The board is a panel of nine economists and business leaders set up by the New Zealand Institute of Economic Research who are asked to give a percentage value for how much they prefer each interest rate the governor might go for.
The results are then aggregated to give a collective view, which serves as an indicator of how convinced they are of the preferred option and how they see the distribution of risks.
The board placed a 56 per cent weight on keeping rates on hold, as they did before the last OCR decision in December, and 38 per cent on lower rates, down marginally from 40 per cent last time.
Kirdan Lees, NZIER's head of public good research, said inflation was at historical lows, tempered by a high exchange rate and weak household demand that meant firms struggled to pass on cost increases.
"The economic recovery has little momentum and unemployment remains high. In most areas of the economy there is ample spare capacity," he said.
"But the Auckland housing market is running hot and the Canterbury rebuild means we can expect rising inflation in some pockets of the economy."

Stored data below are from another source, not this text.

Si9 0.00114 0.00064 0.00264
Si10 0.00507 -0.00881 0.00134
Si11 0.00241 -0.00098 -0.00279
Si12 0.00186 -0.00155 -0.00203
Si13 0.00105 -0.00084 0.00178
Si14 -0.00195 -0.00768 -0.00593
Si15 0.00084 -0.00162 0.00167
Si16 -0.00066 0.00075 0.00022
Si17 -0.00031 -0.00018 0.00134
Si18 -0.00090 0.00146 0.00003
Si19 -0.00686 -0.00674 0.00116
Si20 -0.00205 0.00098 0.00266
Si21 -0.00010 -0.00114 0.00285
Si22 -0.00032 0.00023 0.00017
Si23 -0.00195 -0.00350 0.00021
Si24 -0.00036 -0.00054 -0.00452
Ni1 -0.00025 0.00066 0.00038
Ni2 0.00199 -0.00041 0.00138
Ni3 0.00004 0.00091 -0.00194
Ni4 0.00049 0.00031 -0.00048
Ni5 0.00082 -0.00091 -0.00062
Ni6 -0.00040 0.00001 0.00082
Ni7 -0.00823 -0.01075 0.01368
Ni8 -0.00073 -0.00240 -0.00433
Ni9 -0.00430 -0.04681 -0.01590
Ni10 -0.00217 -0.00408 -0.00256
Ni11 0.00046 0.00038 0.00428
Ni12 -0.00252 0.00099 -0.00300
Ni13 -0.00072 0.00013 0.00093
Ni14 -0.00094 0.00044 0.00003
Ni15 -0.00005 0.00013 -0.00278
Ni16 0.00053 -0.00004 -0.00017
Ni17 0.00051 -0.00049 -0.00092
Ni18 -0.00078 -0.00014 0.00051
Ni19 -0.00872 -0.01140 -0.01254
Ni20 -0.00016 0.00087 -0.00320
Ni21 -0.00742 0.00002 0.00425
Ni22 -0.00428 -0.03054 0.00875
Ni23 0.00071 0.00078 -0.00185
Ni24 -0.00102 0.00050 -0.00186
In1 0.00056 -0.00072 0.00176
In2 -0.00006 0.00008 0.00092
In3 0.00005 -0.00338 0.00029
In4 -0.00025 -0.00184 -0.00504
In5 0.00006 0.00148 -0.00157
In6 0.00017 0.00291 0.00234
In7 0.00028 0.00140 0.00498
In8 0.00075 -0.00016 -0.00286
In9 0.00024 -0.00010 0.00213
In10 0.00013 -0.00056 0.00046
In11 -0.00117 -0.00053 -0.00024
In12 0.00016 0.00006 -0.00149
In13 -0.00109 -0.00123 -0.00272
In14 0.00072 0.00285 0.00344
In15 -0.00061 0.00004 0.00158
In16 0.00037 0.00071 -0.00248

Si7 moved by -0.00113 -0.00077 0.01494
Si1 0.00106 -0.00095 0.00144
Si2 -0.00683 0.00476 0.00132
Si3 0.00179 0.00104 0.00361
Si4 -0.00113 0.00077 -0.00007
Si5 0.00083 -0.00095 0.00096
Si6 -0.00138 0.00137 0.00121
Si7 0.03096 -0.00785 -0.08851
Si8 -0.00122 0.00155 0.00347
Si9 0.00107 0.00068 0.00254
Si10 0.00035 0.00004 -0.00063
Si11 -0.00678 0.00541 0.01818
Si12 0.00178 -0.00151 -0.00183
Si13 0.00107 -0.00085 0.00171
Si14 -0.00335 0.00126 -0.00369
Si15 -0.00012 -0.00343 0.00454
Si16 -0.00058 0.00082 0.00030
Si17 -0.00018 -0.00012 0.00127
Si18 -0.00009 0.00106 0.00154
Si19 0.00067 -0.00139 -0.00213
Si20 -0.00198 0.00097 0.00287
Si21 -0.00015 -0.00111 0.00271
Si22 -0.00111 -0.00017 -0.00086
Si23 -0.00062 0.00023 0.00350
Si24 -0.00037 -0.00065 -0.00427
Ni1 -0.00020 0.00054 0.00000
Ni2 0.00103 -0.00108 0.00291
Ni3 0.00003 0.00100 -0.00191
Ni4 0.00042 0.00039 -0.00048
Ni5 0.00047 -0.00023 -0.00039
Ni6 -0.00036 0.00005 0.00086
Ni7 -0.01130 -0.01125 0.01375
Ni8 -0.00066 -0.00234 -0.00452
Ni9 0.00377 0.01065 0.00550
Ni10 0.00546 0.00152 0.00537
Ni11 0.00031 -0.00099 0.00387
Ni12 0.00049 0.00011 0.00426
Ni13 -0.00068 0.00014 0.00107
Ni14 0.00125 0.00075 0.00243
Ni15 -0.00012 0.00010 -0.00270
Ni16 0.00054 -0.00002 -0.00017
Ni17 0.00122 -0.00086 -0.00134
Ni18 -0.00081 -0.00016 0.00041
Ni19 0.00614 0.01179 0.00988
Ni20 -0.00022 0.00086 -0.00350
Ni21 -0.01692 -0.00675 0.00798
Ni22 -0.00350 -0.00934 0.00690
Ni23 0.00071 0.00064 -0.00192
Ni24 -0.00132 0.00181 -0.00210
In1 0.00056 -0.00076 0.00194
In2 -0.00013 0.00026 0.00070
In3 0.00029 -0.00365 0.00019
In4 -0.00002 -0.00174 -0.00458
In5 -0.00003 0.00146 -0.00154
In6 0.00011 0.00291 0.00208
In7 0.00019 0.00173 0.00529
In8 0.00093 -0.00009 -0.00287
In9 0.00036 0.00017 0.00197
In10 0.00002 -0.00064 0.00038
In11 -0.00143 -0.00057 -0.00032
In12 0.00036 0.00005 -0.00148
In13 -0.00093 -0.00126 -0.00255
In14 -0.00002 0.00282 0.00394
In15 -0.00004 0.00024 0.00343
In16 0.00037 0.00077 -0.00195

Si7 moved by 0.00113 0.00077 -0.01494
Si1 0.00096 -0.00091 0.00174
Si2 0.00462 -0.00181 -0.00883
Si3 -0.00079 -0.00212 -0.00753
Si4 -0.00101 0.00077 -0.00009
Si5 0.00082 -0.00099 0.00155
Si6 -0.00064 0.00088 -0.00062
Si7 -0.02710 0.00376 0.09324
Si8 -0.00101 0.00145 0.00318
Si9 0.00120 0.00072 0.00284
Si10 0.00114 0.00096 0.00439
Si11 0.00817 -0.00791 -0.01614
Si12 0.00187 -0.00156 -0.00209
Si13 0.00090 -0.00074 0.00189
Si14 0.00033 0.00042 -0.00597
Si15 0.00291 -0.00041 -0.00818
Si16 -0.00056 0.00074 0.00012
Si17 -0.00024 -0.00012 0.00200
Si18 -0.00115 0.00202 -0.00013
Si19 0.00200 -0.00004 0.00458
Si20 -0.00193 0.00088 0.00249
Si21 -0.00017 -0.00113 0.00299
Si22 0.00018 -0.00235 0.00323
Si23 -0.00017 0.00066 -0.00349
Si24 -0.00044 -0.00046 -0.00464
Ni1 -0.00021 0.00063 0.00051
Ni2 0.00099 0.00016 0.00003
Ni3 0.00014 0.00088 -0.00201
Ni4 0.00043 0.00037 -0.00052
Ni5 0.00084 -0.00021 -0.00155
Ni6 -0.00047 0.00004 0.00083
Ni7 0.01052 0.01203 -0.01033
Ni8 -0.00074 -0.00235 -0.00403
Ni9 -0.00265 -0.01143 -0.00504
Ni10 -0.00519 -0.00420 -0.00614
Ni11 0.00097 0.00048 0.00273
Ni12 -0.00240 0.00291 -0.00629
Ni13 -0.00074 0.00018 0.00095
Ni14 0.00011 0.00043 -0.00118
Ni15 0.00000 0.00008 -0.00280
Ni16 0.00050 -0.00002 -0.00010
Ni17 0.00003 0.00012 -0.00111
Ni18 -0.00082 -0.00017 0.00038
Ni19 -0.00674 -0.01295 -0.01057
Ni20 -0.00021 0.00086 -0.00301
Ni21 0.01502 0.00837 -0.00707
Ni22 -0.00027 0.00959 -0.00676
Ni23 0.00080 0.00082 -0.00183
Ni24 -0.00134 -0.00097 -0.00027
In1 0.00060 -0.00041 0.00179
In2 0.00007 0.00003 0.00116
In3 -0.00006 -0.00326 0.00006
In4 -0.00017 -0.00187 -0.00528
In5 0.00026 0.00132 -0.00159
In6 0.00004 0.00304 0.00261
In7 0.00081 0.00220 0.00343
In8 0.00054 -0.00016 -0.00287
In9 0.00034 0.00005 0.00191
In10 0.00019 -0.00066 0.00073
In11 -0.00128 -0.00058 -0.00046
In12 0.00017 0.00002 -0.00153
In13 -0.00094 -0.00117 -0.00279
In14 0.00091 0.00274 0.00326
In15 -0.00008 -0.00038 0.00098
In16 0.00014 0.00075 -0.00272

Si8 moved by 0.01500 0.00000 0.00006
Si1 0.01248 -0.00327 -0.00157
Si2 -0.00092 0.00132 -0.00392
Si3 0.00050 -0.00053 -0.00195
Si4 -0.00162 0.00132 0.00367
Si5 0.00096 -0.00047 0.00167
Si6 -0.00101 0.00115 0.00000
Si7 0.00183 -0.00205 0.00098
Si8 -0.14740 -0.06110 0.01366
Si9 0.00003 -0.00028 0.00307
Si10 0.00073 0.00049 0.00191
Si11 0.00054 -0.00109 0.00140
Si12 0.00275 -0.00443 -0.00995
Si13 0.01293 -0.00192 0.00386
Si14 -0.00160 0.00089 -0.00494
Si15 0.00140 -0.00186 -0.00182
Si16 -0.00069 0.00148 -0.00328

Steel & Tube chief executive Dave Taylor is in the minority favouring a rate cut, preferably of 50 basis points.
"Several key sectors, especially manufacturing, continue to struggle. The situation is also compounded by a stubbornly high dollar," he said.
"Auckland house prices are being influenced primarily by lack of supply rather than the OCR and therefore this should not influence OCR decisions at this moment."